Siam Cement, Thailand’s biggest industrial conglomerate, expects the suspension of 18 of its projects at Map Ta Phut industrial estate to hurt earnings next year but says the problems will not affect investment. On Dec. 2 a Thai court halted 65 out of 76 new projects at the estate, home to the world’s eighth-biggest petrochemicals hub, due to environmental concerns.
"It will affect (our earnings) and the extent will depend on how long things are delayed," Siam Cement’s finance chief, Roongrote Rangsiyopash, told Reuters in an interview on Monday.
"We’re waiting for court clarification. Our projects will be delayed. For how long? I think it will depend on the government," he said.

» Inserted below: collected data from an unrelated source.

{"formula": "(0001) Mg4Zn3 surface", "sg": "P63/m, hexagonal", "case": "4.6 Å film", "xc": "HSE06 hybrid DFT", "remark": "doubtful", "work function [eV]": 3.92}
{"formula": "orthorhombic NiGe", "sg": "Pnma, orthorhombic", "xc": "BEEF-vdW", "remark": "doubtful: it includes the strain energy of another functional's geometry", "formation energy [eV per atom]": -0.24}
{"formula": "Hf3ZrS8", "sg": "R-3m, rhombohedral", "case": "two-dimensional (2D) nanosheet, 2 layers", "xc": "HSE06+D3", "theoretical band gap [eV]": 1.94}
{"formula": "FePt8", "case": "(100) film, about 8 Å thick ({110} on the underlying cubic axes), with Pd for the outermost Pt", "xc": "HSE06 hybrid DFT", "density of states within about 0.2 eV of the Fermi level [states/eV per atom]": 0.447, "spin polarisation near the Fermi level [%]": -7.96, "largest spin moment on one atom [μB]": 3.823}
{"formula": "(100) CaBiO2I surface", "sg": "I4mm, tetragonal", "case": "4.0 Å film", "xc": "DFT (PBEsol)", "electron affinity [eV]": 3.15}
{"formula": "BaMgIn3Ga", "sg": "P3m1, trigonal", "xc": "MACE-MPA-0 (machine-learned potential)", "highest zone-centre vibration of the computed cell [cm⁻¹]": 146.9, "energy of mixing from BaMgGa4 and BaMgIn4 in the P6/mmm structure [meV/atom]": 12.13}
{"formula": "HgSe", "sg": "Cmc21, orthorhombic", "xc": "SOGGA", "bulk modulus [GPa]": 53, "observed": "HgSe (F-43m): bulk modulus 48.3 GPa"}
{"formula": "La6In2Sb", "case": "(10-10) slab, about 8 Å thick (on the ordered crystal's own axes), with Zn for the outermost In", "xc": "vdW-DF3-opt2", "density of states within about 0.2 eV of the Fermi level [states/eV per atom]": 1.623}
{"formula": "FeCoAl2", "sg": "P4/mmm", "case": "Zn substituting for Co, 1 in 8", "xc": "DFT (PBEsol)", "density of states within about 0.4 eV of the Fermi level [states/eV per atom]": 0.851, "spin polarisation near the Fermi level [%]": -14.01, "net spin moment of the cell [μB]": 1.481, "largest spin moment on one atom [μB]": 0.234}
{"formula": "(0001) RuRh3 surface", "sg": "P63/mmc, hexagonal", "case": "6.5 Å film", "xc": "r²SCAN+SOC", "theoretical band gap [eV]": 0.00}
{"formula": "BaCo2N2", "case": "(101) film, about 8 Å thick (on the ordered crystal's own axes), with Zn for the outermost Co", "xc": "DFT (PBEsol)", "density of states within about 0.2 eV of the Fermi level [states/eV per atom]": 0.418, "spin polarisation near the Fermi level [%]": -5.56, "largest spin moment on one atom [μB]": 0.129}
{"formula": "Ca2Cu", "sg": "Pnma, orthorhombic", "xc": "r2SCAN meta-GGA", "density [g/cm³]": 2.599, "mean distance to the nearest neighbour [Å]": 2.828, "lattice constant a [Å]": 6.076, "lattice constant b [Å]": 4.172, "lattice constant c [Å]": 14.49, "mean distance from Cu to its 2 nearest neighbours [Å]": 2.476}
{"formula": "RhPCl2", "sg": "P3m1", "case": "sheet, 1 layer", "xc": "r²SCAN+D3(BJ)", "remark": "doubtful", "ionization potential [eV]": 7.40}
{"formula": "CaCl2", "case": "(101) slab, about 14 Å thick, with Br for the outermost Cl", "xc": "HSE06 hybrid DFT", "ionization potential [eV]": 7.71}
{"formula": "Sc3Pt2Au", "sg": "P4/mmm", "case": "neutral Pt vacancy, 24-atom cell", "xc": "HISS", "remark": "doubtful: the average over energy may be far from the value at the Fermi level itself, and can even change the other way", "density of states within about 0.4 eV of the Fermi level [states/eV per atom]": 0.475}
{"formula": "(110) NpCl4 surface", "sg": "I41/amd, tetragonal", "case": "17.4 Å film", "xc": "r2SCAN meta-GGA", "remark": "doubtful: the cell isn't fully relaxed", "ionization potential [eV]": 7.58}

The government has set up a panel to examine how to get the suspended plants working but some analysts fear it could take many months.
Most of Siam Cement’s 18 suspended projects, worth a combined 57.5 billion baht ($1.73 billion), are downstream petrochemical operations due to be completed over the next one to two years and then make high-value-added products, Roongrote said.
Dow Chemical , Mitsubishi Rayon and Mitsui Chemical were among foreign investors in the suspended projects.
Siam Cement’s largest project in the Map Ta Phut district, a second, $1.25 billion olefins cracker, was not among the suspended projects and would be completed as scheduled in February or March, Roongrote said.
The new upstream naphtha cracker with production capacity of 1.7Mt is a joint venture with Dow Chemical, which owns 33 per cent, and is one of the group’s largest investments in recent years.
However, Roongrote said the running of the new cracker would be affected by the downstream suspensions.
"The new olefins cracker will not be able to run at its full efficiency. It will take time and we will need to adjust our sales plan," he said.